Thursday, June 14, 2007

Being an Adult

It is a difficult thing to define and catalog, when we become an adult. When is that moment that we really are an adult? What really is an adult? In some ways it is a legal age, but the cut off is not nearly the definite.

As a teacher of high school, I have a very rigid code about ages. In terms of friendships, relationships, romantic entanglements, all of it, age, maturity and adulthood are all factors that I weigh very carefully.

When I first started teaching, I was 23 and my students were all 17 and 18. I was clearly (in my mind) older, wiser and more mature than they were, but as I have gotten older, while I still see very clear lines, the lines are differently defined.

Camp created a weird scenario for me. In some ways there is no age up here. We are defined by our roles in camp. There are people that I consider friends that in the real world should be/could be students. Yet, our friendship here rarely is a mentor mentee thing, just an equal footing thing.

A lot of the time, I still see the age lines in my head, I mean I'm a teacher. In today's world it is very important that I see them. I've ingrained that necessity into my soul, but there are grey areas.

The people who are legal adults, but I still see as boys. Sometimes it is hard for me to accept that they really are adults. My father was the one who actually called me on that. I was talking about one staffer who is 23 and I called him a boy. Dad asked his age. I told him. Dad corrected me and said, "That is a man. He is not a boy and you would do well to remember that." I answered, "but he's not finished yet!" Dad said, "That may be true, but neither are you."

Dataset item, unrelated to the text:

Calculated properties

The (10-10) surface of wurtzite AlP (P63mc) (10.0 Å film) was studied in HSE06@PBE, where its theoretical smallest direct gap equals 2.768 eV. Experiment gives bulk AlP (cubic, F-43m) a smallest direct gap of 3.6 eV (4.2 K, at Γ point). WPt (Pmma, no. 51) was studied in SevenNet-l3i5 (machine-learned potential), where its formation energy equals -0.3 eV/atom. Within DFT (PBEsol), a (100)-oriented surface of HfSnO4 (Cmmm, no. 65) (13.4 Å thick) is found to have an electron affinity of 6.0 eV. Within DFT (PBEsol), YInHf2O7 (C2, no. 5) (remark: doubtful: the cell and its end members may not have kept one structure) is found to have an energy of mixing from In2Hf2O7 and Y2Hf2O7 in the C2/m structure of 2.642 meV/atom. A (110)-oriented surface of zinc-blende Si0.5Ge0.5 (7.8-Å-thick slab passivated with hydrogen) was studied in PBE0@PBE, where its electron affinity equals 2.7 eV. Within DFT (PBEsol), ordered NiGe0.5Si0.5 (P2_1/m, no. 11) is found to have a lattice constant a of 5.189 Å, a lattice constant b of 3.408 Å and a lattice constant c of 5.638 Å. Within DFT (PBE), a (110)-oriented surface of PtPdNi2 (Pmmm, no. 47) (6.5 Å thick) is found to have a mean distance to the nearest neighbour of 2.590 Å, a distance between the film's outermost nuclei of 4.402 Å and a shortest distance between two atoms of 2.566 Å. Nb3Cr3Ga2 (R32) was studied in DFT (PBEsol), where its theoretical band gap equals 0.0 eV. Within PET-OMat-S (machine-learned potential), Ge3Sc6Sb6As2Te19 (Cm, no. 8) (near pair) (remark: doubtful: it includes the strain energy of another functional's geometry) is found to have an interaction energy of the pair (negative for attraction) of -0.761 eV. Within DFT-LDA, a neutral Al interstitial in D019 YAl3 (P63/mmc) (24-atom cell) is found to have a density of states within about 0.4 eV of the Fermi level of 0.302 states/eV per atom. Within r2SCAN meta-GGA, a (11-20)-oriented surface of ordered Cd0.6Hg0.4S0.6Se0.4 (R3m, no. 160) (6.4 Å thick) is found to have a theoretical band gap of 1.5 eV. Within DFT-LDA, a nanosheet of ordered Hf0.5Ti0.5SSe (P2/m, no. 10) (layer count 3) is found to have a work function of 5.8 eV. A (110)-oriented surface of B2 HfCo (6.7 Å thick) was studied in DFT (PBE) (remark: doubtful), where its magnetic moment equals 0.0 μB/atom. Within PET-OMat-S+D3(BJ) (machine-learned potential), InAlS3 (R3c) is found to have a shear modulus (Hill average) of 33.67 GPa, a Young's modulus (Hill average) of 89.39 GPa, an elastic constant C11 of 148.2 GPa, an elastic constant C12 of 72.19 GPa, an elastic constant C13 of 57.23 GPa and an elastic constant C33 of 116.5 GPa. TlI (Fm-3m) was studied in PBE0@PBE, where its theoretical band gap equals 3.5 eV. Experimentally, TlI (Cmcm) has a band gap of 2.8 eV. BaGa5 (P6/mmm, no. 191) was studied in WC, where its theoretical band gap equals 0.0 eV. Within HSE06 hybrid DFT, a (001) thin film of tin(IV) oxide (film thickness ~8 Å) is found to have a theoretical smallest direct gap of 1.995 eV. Within DFT (PBEsol), a Mo-on-Ti substitution (Mo_{Ti}) in rock-salt titanium(IV) carbide (1 of 16 replaced) is found to have a substitution energy of 1.1 eV. Within PET-OMat-S (machine-learned potential), neutral S on the Sn site (S_{Sn}) in a sheet of stannic sulfide (supercell size: 36 atoms, chemical potential limit: Sn-rich) is found to have a formation energy of 3.6 eV. A Ge-on-Si substitution (Ge_{Si}) in α-quartz silicon(IV) oxide (1 of 9 replaced) was studied in DFT (PBE), where its theoretical widest gap near the Fermi level equals 5.099 eV and its theoretical gap between filled and empty levels equals 5.099 eV. Experimentally, undoped SiO2 (quartz, P3121) has a band gap of 9.0 eV (approximate). A (0001)-oriented surface of MnFe2Ni9 (P-3m1, no. 164) (6.1 Å thick) was studied in MACE-MPA-0 (machine-learned potential), where its surface energy equals 2.4 J/m2. A (100)-oriented surface of CoPd (C2/m, no. 12) (8.7 Å thick) was studied in DFT (PBE), where its surface energy equals 1.5 J/m2. zinc-blende cadmium monosulfide was studied in HSE06 hybrid DFT, where its theoretical band gap equals 2.1 eV. As measured, CdS (F-43m) has a band gap of 2.42 eV (sphalerite, 298 K). Sc3In2N5 (R-3m) was studied in PBE0, where its theoretical widest gap near the Fermi level equals 3.068 eV and its theoretical gap between filled and empty levels equals 3.068 eV.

I don't think I was truly an adult until the day I got Nana. I was 28 at the time.

I was disappointed this week to find that someone I have been trying hard, very hard, to accept as an adult, really is not. That doesn't mean that they are not still my friend, not still very intelligent and/or not still a wonderful person, but they are not an adult. In this case their age doesn't matter, because it's wrong. They are still not yet a grown-up.

And like I said. I find myself more disappointed than I thought I would be, but oddly relieved as well.